My backend database is PostgreSQL
I have a TypeORM object simplified to:

@Entity()
@Index(['name'], {unique: true}
export class Foo extends BaseEntity 
{
 @PrimaryGeneratedColumn('uuid')
  id: string;


  @Column()
  name: string;

  @Column('varchar', { array: true })
  bar: string[];
}

I’m creating an API query handler that can handle searches. I can easily do a LIKE query on the name like this:

 let qs = Foo.createQueryBuilder('foo');
 qs.andWhere('foo.name ILIKE :name', {
    name:'%${name}%'
  });

I’d like to also search for e.g. any "bar" LIKE %myqueryterm% but I can’t seem to find anything on that.

I see a bunch of docs on how to exactly match a search term in bar, but no soft comparison.

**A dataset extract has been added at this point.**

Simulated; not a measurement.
{"formula": "Mg7In", "space_group": "I4/mmm", "property": "surface energy and work function", "of": {"face": "(1 0 1)", "terminations": ["In, with Mg at 0.54 Å beneath it as cut", "Mg, with Mg at 0.56 Å, Mg at 1.10 Å, Mg at 1.63 Å, Mg at 2.17 Å, Mg at 2.71 Å and Mg at 3.27 Å beneath it as cut"]}, "method": {"name": "r²SCAN on a slab", "program": "dft", "known_error": "In our r²SCAN tests, work functions were 0.2 eV too low on average and up to 0.7 (37 faces of 16 crystals), and five elements' mean surface energies within 21% of measurement; compounds' are untested."}, "notes": ["The surface stress is rough: in our test on one face of a metal, it went from 0.8 to 1.9 N/m with the mesh and the thickness.", "The cut breaks 28.9 Mg–Mg (3.15 to 3.22 Å) and 14.5 Mg–In (3.15 to 3.16 Å) bonds per nm², for the two new faces together.", "The slab's two sides differ, so its energy and stress are their means, and any pair of numbers is in the order of the terminations.", "The slab is bare and stoichiometric. A learned potential (PET-OMat) chose its cut and starting positions, from which r²SCAN relaxed it, with its middle held. A reconstruction may have been missed, and no other thickness was tried."], "structure": {"cell": {"a": 4.467, "c": 18.014}, "sites": [["Mg", "2a", 0, 0, 0], ["Mg", "4e", 0, 0, 0.2481], ["Mg", "8g", 0, 0.5, 0.1234], ["In", "2b", 0, 0, 0.5]], "relaxed_in": "r²SCAN", "starting_structure": "a calculated one from the Alexandria database", "slab": {"atoms": 24, "thickness_A": 13.0, "surface_cell": {"a": 4.47, "b": 9.54, "gamma": 103.5}}}, "values": {"mean_surface_energy_J_per_m2": 0.85, "work_function_eV": [3.95, 3.62], "mean_tensile_surface_stress_averaged_over_directions_N_per_m": 0.4, "outer_atoms_move_out_from_slab_middle_A": [{"In": -0.2}, {"Mg": -0.16}]}, "ground_state": {"method": "r²SCAN", "program": "dft", "energy_above_hull_meV_per_atom": 10, "magnetic_order": "none"}, "notes_on_the_results": {"notes": ["Another cut of this face gives 0.83 J/m²."]}, "run_times": {"this_property": ["The learned potential PET-OMat, first guess at the structure, which DFT may not use (8 atoms): 8 s on 4 vCPUs (Intel Xeon).", "The learned potential PET-OMat, screening and relaxations of candidate slabs, 3 runs (at most 112 atoms): from 22 s (1 face) to 2.5 min (14 faces) on 16 vCPUs (AMD EPYC), summing to 3.6 min.", "r²SCAN relaxation in a fixed cell, 5 runs (cell with vacuum, 4 steps): from 16 s (16 atoms, 81 k-points) to 56 s (32 atoms, 36 k-points) on 16 vCPUs, summing to 3.0 min.", "r²SCAN single point, 7 runs: from 9 s (16 atoms, 169 k-points, cell with vacuum) to 63 s (32 atoms, 45 k-points, cell with vacuum) on 16 vCPUs, summing to 4.8 min.", "r²SCAN single point, 2 runs (8 atoms): 74 s (1,352 k-points) and 2.0 min (1,170 k-points) on 4 vCPUs (Intel Xeon).", "Together these used 3.3 vCPU-hours.", "These runs were for 5 cuts of its faces together."]}}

What I essentially want to do is that I have a data set

[
{id: 1, name: 'whatever', bar: ['apple','bananna','yeti','woo']},
{id: 2, name: 'something else', bar: ['red','blue','green', 'boo']},
{id: 3, name: 'i dunno', bar: ['ford','chevy']},
]

and I’d like to let the user to be able to query e.g. "%oo% and return the first 2 records based on bar strings containing that substring.

Tags:

2

Answers


  1. 0

    I don’t know typeorm. but based on https://github.com/typeorm/typeorm/issues/881

    The sql query would be like:

    WITH cte (
    id,
    name,
    bar
) AS (
    VALUES (1, 'whatever', ARRAY['apple', 'bananna', 'yeti', 'woo']),
        (2, 'something else', ARRAY['red', 'blue', 'green', 'boo']),
        (3, 'i dunno', ARRAY['ford', 'chevy'])
),
cte1 AS (
    SELECT
        json_agg(row_to_json(cte.*)) AS json_all
    FROM
        cte
)
SELECT
    value
FROM
    cte1,
    json_array_elements(json_all)
WHERE
    value ->> 'bar' ~ 'oo';

    Based on the github page, it would be like:

    getConnection().query("
with cte(id,name,bar) as (values
 (1,'whatever',array ['apple','bananna','yeti','woo'])
,(2,'something else',array  ['red','blue','green', 'boo'])
,(3,'i dunno',array ['ford','chevy'])
),cte1 AS
(select json_agg(row_to_json(cte.*)) as json_all from cte)
select value
from cte1,json_array_elements(json_all)
where value->>'bar' ~ @0", ['oo']);

    case insensitively match would be value->>'bar' ~* @0"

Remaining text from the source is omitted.